A working model is not the same as a finished model or a model that shows the finished building like a miniture of the real thing. A working model evolves. It influences the idea of the design concept and it is subject to a continuous transformation. Perhaps, a working model and a finished model can be compared to the acts of looking and seeing. The first implies a desire to study and to make a critical comment while the latter seeks to have an image.
In the context of AlzheimUr, the importance of creating a model as a method has proved paramount. It had to be possible to work with a physical material, change it and repeat, subject to new findings during the process of investigation. The first task was to build the mountain in scale.
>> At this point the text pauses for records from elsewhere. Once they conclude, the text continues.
| compound | theory | remark | result |
|---|---|---|---|
| P6422 TaSi2(10-10) on Pm-3m ScF3(110) | r2SCAN+rVV10 | this method failed a lab check: work of separation | W$_{sep}$ 1.08 J/m² |
| antifluorite sodium oxide (111)/α-CaF$_{2}$ (111) interface | r2SCAN+rVV10 | - | W$_{sep}$ 0.676 J/m²; shortest nearest-neighbor distance across the interface 2.55 Å; interface dipole (ID) -1.65 eV |
| cubic barium zirconate (100)/cubic strontium zirconate (100) interface | r2SCAN+rVV10 | - | W$_{sep}$ 2.76 J/m²; shortest nearest-neighbor distance across the interface 2.06 Å; interface dipole (ID) 0.891 eV |
| hexagonal molybdenum ditelluride (0001)/rhombohedral alumina (0001) interface | r2SCAN+rVV10 | - | W$_{sep}$ 0.462 J/m²; shortest nearest-neighbor distance across the interface 2.98 Å; interface dipole (ID) -0.383 eV |
| antifluorite sodium oxide (111)/trigonal calcium magnesium nitride (0001) interface | r2SCAN+rVV10 | - | W$_{sep}$ 0.449 J/m²; shortest nearest-neighbor distance across the interface 1.99 Å; interface dipole (ID) -2.21 eV |
| B1 lithium fluoride (100)/rhombohedral La$_{4}$Ti$_{3}$O$_{12}$ (10-14) interface | r2SCAN+rVV10 | - | W$_{sep}$ 0.557 J/m²; shortest nearest-neighbor distance across the interface 1.88 Å; interface dipole (ID) 0.0868 eV |
| orthorhombic zirconium monosilicide (001)/CuAu-I-type platinum manganese (110) interface | r2SCAN+rVV10 | - | W$_{sep}$ 3.25 J/m²; shortest nearest-neighbor distance across the interface 2.35 Å; contact potential difference V$_{CPD}$ -0.880 eV |
| Fm-3m K2S(110) on R-3m RbHoSe2(0001), fit 2 | r2SCAN+rVV10 | - | W$_{sep}$ 0.505 J/m²; shortest nearest-neighbor distance across the interface 3.01 Å; interface dipole (ID) 1.87 eV |
| face-centered cubic aluminum (111)/hexagonal lithium phosphide (10-10) interface, lattice match 3 | r2SCAN+rVV10 | this method failed a lab check: work of separation | W$_{sep}$ 0.587 J/m² |
| cubic LaRu$_{2}$ (100)/orthorhombic arsenic pentoxide (100) interface | r2SCAN+rVV10 | this method failed a lab check: work of separation | W$_{sep}$ 4.95 J/m² |
| trigonal magnesium bromide (0001)/monoclinic zirconium triselenide (001) interface | r2SCAN+rVV10 | - | W$_{sep}$ 0.215 J/m²; shortest nearest-neighbor distance across the interface 3.67 Å; interface dipole (ID) -0.0343 eV |
| P-6m2 NbN(10-11) on P63mc MgTe(10-10) | r2SCAN+rVV10 | this method failed a lab check: work of separation | W$_{sep}$ 1.59 J/m² |
| rhenium (0001) coating on wolframite-structured magnesium tungstate (010) | r2SCAN+rVV10 | this method failed a lab check: a work of adhesion's change between two substrates | W$_{sep}$ 1.07 J/m²; work of adhesion W$_{ad}$ (at most 2γ_metal) 1.07 J/m²; contact angle 132 deg |
| Fm-3m CaO(100) on P-3m1 La2O3(0001), fit 2 | r2SCAN+rVV10 | - | W$_{sep}$ 0.966 J/m²; shortest nearest-neighbor distance across the interface 2.33 Å; interface dipole (ID) -0.777 eV |
| cubic copper(I) bromide (110)/orthorhombic lanthanum gallate (100) interface | r2SCAN+rVV10 | - | W$_{sep}$ 0.892 J/m²; shortest nearest-neighbor distance across the interface 1.93 Å; interface dipole (ID) 0.932 eV |
| face-centered cubic platinum (111)/3C-Ag (111) interface | r2SCAN+rVV10 | - | W$_{sep}$ 3.06 J/m²; shortest nearest-neighbor distance across the interface 2.65 Å; contact potential difference V$_{CPD}$ 1.35 eV |
| orthorhombic Bi$_{2}$TeO$_{6}$ (110)/rhombohedral MgAl$_{2}$Se$_{4}$ (0001) interface | r2SCAN+rVV10 | - | W$_{sep}$ 0.260 J/m²; shortest nearest-neighbor distance across the interface 3.19 Å; interface dipole (ID) 0.0354 eV |
| Fm-3m CoSi2(110) on F-43m ZnS(110) | r2SCAN+rVV10 | this method failed a lab check: work of separation | W$_{sep}$ 1.53 J/m² |
| Pna21 ZnGeN2(100) on Pmn21 Cu2HgSiS4(110) | r2SCAN+rVV10 | - | W$_{sep}$ 1.01 J/m²; shortest nearest-neighbor distance across the interface 1.98 Å; interface dipole (ID) -0.133 eV |
| P-3m1 Ba5Nb4O15(0001) on P-3m1 SnS2(0001) | r2SCAN+rVV10 | - | W$_{sep}$ 0.296 J/m²; shortest nearest-neighbor distance across the interface 3.26 Å; interface dipole (ID) -0.727 eV |
| P63/mmc GaS(0001) on P63/mmc Sc2O2S(0001) | r2SCAN+rVV10 | - | W$_{sep}$ 0.426 J/m²; shortest nearest-neighbor distance across the interface 3.09 Å; interface dipole (ID) -0.706 eV |
| 3C-Ag (100)/trigonal lanthanum oxysulfide (0001) interface | r2SCAN+rVV10 | this method failed a lab check: work of separation | W$_{sep}$ 0.754 J/m² |
| hexagonal lead iodide (0001) [4H polytype]/tetragonal tin monoxide (001) interface | r2SCAN+rVV10 | - | W$_{sep}$ 0.202 J/m²; shortest nearest-neighbor distance across the interface 4.13 Å; interface dipole (ID) -0.0420 eV |
| Pnma SrNbO3(010) on Fm-3m Ag(100) | r2SCAN+rVV10 | - | W$_{sep}$ 1.35 J/m²; shortest nearest-neighbor distance across the interface 2.52 Å; contact potential difference V$_{CPD}$ -2.27 eV |
| Pm-3m BaZrO3(100) on Pbam PbZrO3(001) | r2SCAN+rVV10 | - | W$_{sep}$ 2.69 J/m²; shortest nearest-neighbor distance across the interface 2.10 Å; interface dipole (ID) -1.69 eV |
| cubic sodium chloride (110)/bixbyite-type praseodymium(III) oxide (110) interface | r2SCAN+rVV10 | - | W$_{sep}$ 0.866 J/m²; shortest nearest-neighbor distance across the interface 2.24 Å; interface dipole (ID) 1.15 eV |
| tetragonal ditantalum boride (001)/B3 beryllium telluride (100) interface | r2SCAN+rVV10 | this method failed a lab check: work of separation | W$_{sep}$ 2.05 J/m² |
| orthorhombic copper germanium telluride (010)/B3 aluminum antimonide (110) interface | r2SCAN+rVV10 | this method failed a lab check: work of separation | W$_{sep}$ 1.07 J/m² |
| orthorhombic calcium stannate (001)/orthorhombic BaSiN$_{2}$ (010) interface | r2SCAN+rVV10 | - | W$_{sep}$ 0.682 J/m²; shortest nearest-neighbor distance across the interface 2.74 Å; interface dipole (ID) 2.03 eV |
| 3C-Ag (111)/B3 aluminum antimonide (111)B interface, lattice match 2 | r2SCAN+rVV10 | this method failed a lab check: work of separation | W$_{sep}$ 1.23 J/m² |
| trigonal lanthanum oxysulfide (0001)/tetragonal lanthanum oxybromide (001) interface | r2SCAN+rVV10 | - | W$_{sep}$ 0.266 J/m²; shortest nearest-neighbor distance across the interface 3.15 Å; interface dipole (ID) 0.0800 eV |
| beryllium (0001) coating on A-type sesquioxide-structured lanthanum oxide (0001) | r2SCAN+rVV10 | this method failed a lab check: a work of adhesion's change between two substrates | W$_{sep}$ 1.28 J/m²; work of adhesion W$_{ad}$ (at most 2γ_metal) 1.28 J/m²; contact angle 111 deg |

Simulation summary

Within DFT-PBEsol, BaSrLaTaO6 (space group Cm, monoclinic) (remark: doubtful: the cell and its end members may not have kept one structure) is found to have a mixing energy relative to Ba2LaTaO6 and Sr2LaTaO6 in the C2/m structure of 4.188 meV per atom.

First-principles data

Hf3S4Se2 (P-3m1, #164), +1.5% isotropic strain within the (0001) plane by PBE+D3(BJ) → average volume per atom 22.9 Å3/atom
Ni3Sn (Pmmn, #59) by DFT-PBEsol → calculated energy band gap 0.00 eV [observed: Ni3Sn (P63/mmc): band gap = 0 eV (a metal, no gap)]
CuAu-I GaAlAs2, +1% isotropic strain within the (001) plane by DFT-PBE → calculated energy band gap 0.75 eV
monoclinic disilver telluride, (001) in-plane biaxial strain of +4.5%, no out-of-plane cell relaxation by DFT-PBE → strain energy 26.57 meV/atom, mean in-plane stress (negative in compression) 3.102 GPa
HfZrN2 (P4/mmm, #123) by PET-MAD-S 1.6 (machine-learned potential) (remark: without LO-TO splitting) → top zone-centre optical mode 493 cm-1
RuCS (Pmn21, #31) by PET-MAD-S 1.6 (machine-learned potential) → average volume per atom 11.8 Å3/atom
Gd2HgSi3 (P6/mmm, #191) by PBE+U → average volume per atom 21.1 Å3/atom
MgIrP2 (R3m) by DFT-PBE → average volume per atom 21.0 Å3/atom
Ba2ScNbO6 (P4/mmm, #123), -1% isotropic strain within the (001) plane by DFT-PBEsol (remark: doubtful) → direction-averaged hole mass mh (harmonic mean) 1.616 m₀
GeSiN2O (Cm, #8) by DFT-PBE → average volume per atom 13.1 Å3/atom
AgAl4 (P-6m2, #187), +2% isotropic strain within the (11-20) plane by EAM (force field) (remark: doubtful: it relaxed to a cell whose proportions differ from the given one's by over 8%) → average volume per atom 17.3 Å3/atom
AuFeC2O6 (R-3, #148) by MACE-MPA-0 (machine-learned potential) (remark: not the ground state; doubtful: it relaxed to a cell whose proportions differ from the given one's by over 8%) → lowest zone-center optical phonon frequency (negative if imaginary) 47.29 cm-1
RbNaTa2O6 (P4/mmm, #123) by SevenNet-l3i5+D3(BJ) (machine-learned potential) → elastic stiffness coefficient c44 68.57 GPa, polycrystalline Poisson's ratio ν (Hill average) 0.270, speed of sound (longitudinal, polycrystalline) 6.731 km/s, transverse wave speed cT in a polycrystalline solid 3.781 km/s, Debye temperature ΘD from the average sound velocity 534.6 K
LuPtSn (P-62m, #189), +3% isotropic strain within the (0001) plane by DFT-PBE → average volume per atom 21.6 Å3/atom
AgAl3 (P4/mmm, #123) by EAM (force field) (remark: without LO-TO splitting) → top zone-centre optical mode 280 cm-1
PdNiSi2 (Pm, #6) by MACE-MPA-0 (machine-learned potential) → bulk modulus K 153 GPa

Calculated properties

[HISS] orthorhombic Mo₂CoB₂ (space group Immm): cell volume per atom = 9.8 Å³ per atom
[vdW-DF-cx] tetragonal LaCuP (space group I4₁md): cell volume per atom = 19.7 Å³ per atom
[BEEF-vdW] cubic TiCu₃ (space group Pm3̄m): cell volume per atom = 13.8 Å³ per atom
[HSE12] rhombohedral Sb (space group R3̄m): cell volume per atom = 31.2 Å³ per atom [measured: volume 29.96 Å³/atom (4 K, diffraction)]
[r2SCAN+D4] tetragonal NaCl₂ (space group I4/mmm): cell volume per atom = 26.7 Å³ per atom
[r2SCAN] cubic HfPtNiZn (space group F4̄3m), -1% biaxial strain in the (111) plane: cell volume per atom = 14.9 Å³ per atom
[AM05] trigonal NiCuP₂ (space group P3̄m1): cell volume per atom = 12.9 Å³ per atom
[r2SCAN] cubic InN, at 7.5 GPa: cell volume per atom = 14.9 Å³ per atom [measured: InN (P63mc) at ambient pressure: volume 15.39 Å³/atom (diffraction)]
[r2SCAN+D3(BJ)] tetragonal MgSnO₂ (space group I4mm), -0.5% biaxial strain in the (100) plane: cell volume per atom = 16.6 Å³ per atom
[r2SCAN+D4] monoclinic ordered Zn₀.₂Hg₀.₈S₀.₂Se₀.₂Te₀.₆ (space group Cm): cell volume per atom = 30.1 Å³ per atom
[HSE06] cubic RhSn₂ (space group Fm3̄m): cell volume per atom = 21.0 Å³ per atom [measured: RhSn2 (I4/mcm): volume 19.25 Å³/atom (diffraction)]
[CAM-B3LYP] tetragonal CdPbN₂ (space group I4̄2d): cell volume per atom = 16.7 Å³ per atom
[PET-OMAD-S+D3(BJ) (machine-learned potential)] monoclinic ordered K₀.₅Na₀.₅CuTe₀.₂₅Se₀.₇₅ (space group Cm): cell volume per atom = 20.8 Å³ per atom
[HSE06] monoclinic Ag₃Cd₂BiO₆ (space group C2/m): cell volume per atom = 15.8 Å³ per atom
[PET-OMAD-S (machine-learned potential)] monoclinic ScPdAu₄ (space group C2/m): cell volume per atom = 16.7 Å³ per atom
[HSE06] antiperovskite Sc₃InN (space group Pm3̄m), -3.6% uniaxial strain along [110]: cell volume per atom = 17.2 Å³ per atom [measured: unstrained Sc3InN (Pm-3m): volume 17.60 Å³/atom (diffraction)]
[PET-MAD-S 1.6 (machine-learned potential)] tetragonal TaRu₅Si₄ (space group P4/mmm): cell volume per atom = 13.0 Å³ per atom
[PET-OMat-S (machine-learned potential)] trigonal NiAgBi₂ (space group P3̄m1): cell volume per atom = 23.2 Å³ per atom
[HSE06] monoclinic ordered Hg₀.₂₅Zn₀.₇₅Te (space group Cm): cell volume per atom = 30.5 Å³ per atom
[HSE06] orthorhombic V₃Cr₂W₇ (space group Immm), +1.2% biaxial strain in the (100) plane: cell volume per atom = 14.5 Å³ per atom
[TPSS] rhombohedral Sr₂AuP (space group R3̄m): cell volume per atom = 31.8 Å³ per atom
[MS1] LiYSSe (space group R3m): cell volume per atom = 21.9 Å³ per atom
[r2SCAN+SOC] tetragonal YRuIrGa₂ (space group I4̄m2): cell volume per atom = 17.8 Å³ per atom
[BEEF-vdW] monoclinic AlAu (space group Cm): cell volume per atom = 17.3 Å³ per atom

In that way it would be possible to have a sense of the different layers of relationships. To have a feeling for the mountain had from the beginning been an important element for the whole design team. Before starting the design process, the members had met at the roots of the mountain to get familiar with its fragrances, colours, sounds, slopes and paths. (See posts from July 14th). It seemed that the place had its own memories, emerging from the delicate actions that took place in its hills.
The working model is therefore principally about AlzheimUr’s relationship with the mountain, a study of spatial concepts and joints. What is “rational” in relation to a mountain in respect to its topography? One does not have to take for granted that the ethics of the rational is labelled as linear and determinable. Those solutions may be considered “conventient” and “easy” but that definition depends on the one who makes it. The structural element of the landscape is extremely powerful in the search for an equilibrium that the project of AlzheimUr wants to transmit.
In this context, the working model is a way to look at the different paths that curve around the mountain in different layers. Situating oneself on the top of the mountain, the mirador becomes a point of reflection. What is going to take place below in its hills? The modelmaker starts drawing the paths that have already been traced by the team. Observed within this scale, one can see that they lead to others that embrace the mountain continuing along the shoulder and down the arm that give an access to the site. Slowly, the pavilions appear gently making their spaces between the paths. Working physically with the model and evulating critically each step, they find a way to join the structure of the mountain. The centre as a whole that adapts itself to the mountain until becoming the mountain itself, a unique tissue made of nature and programme.
In that process, observation, reflection, and feedback have been terms hovering above the working model, as the memory of the mountain has always been present to verify any decisions.